Exercise:
Search the records for the word "value". Copy every line where it appears.

(Collected data entries)
1. La3HfBi5 [P6_3/mcm]: r²SCAN+rVV10 volume per atom 30.1 A^3/atom; vs experimental value: volume 29.77 Å³/atom (293 K, diffraction)
2. YbP5 [P21]: r2SCAN volume per atom 20.0 A^3/atom
3. C4H6CoN14 [P-1]: r²SCAN+rVV10 volume per atom 9.9 A^3/atom; vs experimental value: volume 10.45 Å³/atom (293 K, diffraction)
4. Hf3PdAl3Ge2 [P-62m]: r2SCAN volume per atom 17.1 A^3/atom
5. MnPd8As2 [Cm]: r2SCAN volume per atom 15.5 A^3/atom
6. C20H10Cl2N2 [C2/c]: r²SCAN+rVV10 volume per atom 10.6 A^3/atom
7. zircon-type dysprosium vanadate: r2SCAN volume per atom 13.2 A^3/atom; vs experimental value: volume 13.34 Å³/atom (diffraction)
8. Y5Co4Si10 [P4/mbm]: r2SCAN volume per atom 16.4 A^3/atom
9. CaZnTi2O6 [C2/c]: r2SCAN volume per atom 13.7 A^3/atom
10. antiperovskite Fe3AgN: r2SCAN volume per atom 11.7 A^3/atom
11. Ta2Pd9Al [P4/mmm]: r2SCAN volume per atom 15.0 A^3/atom
12. Ca3TcO6 [R-3]: r2SCAN volume per atom 13.7 A^3/atom
13. TlInZrBr6 [P-31c]: r²SCAN+rVV10 volume per atom 35.9 A^3/atom
14. BiMnIn2S6 [P2_1/m]: r²SCAN+rVV10 volume per atom 24.3 A^3/atom
15. Ca6SnGe2 [Immm]: r2SCAN volume per atom 29.8 A^3/atom
16. PbO (lead(II) oxide) [P2_12_12_1]: r2SCAN volume per atom 19.8 A^3/atom; vs experimental value: PbO (P4/nmm): volume 19.64 Å³/atom (diffraction)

Answer:
1. La3HfBi5 [P6_3/mcm]: r²SCAN+rVV10 volume per atom 30.1 A^3/atom; vs experimental value: volume 29.77 Å³/atom (293 K, diffraction)
3. C4H6CoN14 [P-1]: r²SCAN+rVV10 volume per atom 9.9 A^3/atom; vs experimental value: volume 10.45 Å³/atom (293 K, diffraction)
7. zircon-type dysprosium vanadate: r2SCAN volume per atom 13.2 A^3/atom; vs experimental value: volume 13.34 Å³/atom (diffraction)
16. PbO (lead(II) oxide) [P2_12_12_1]: r2SCAN volume per atom 19.8 A^3/atom; vs experimental value: PbO (P4/nmm): volume 19.64 Å³/atom (diffraction)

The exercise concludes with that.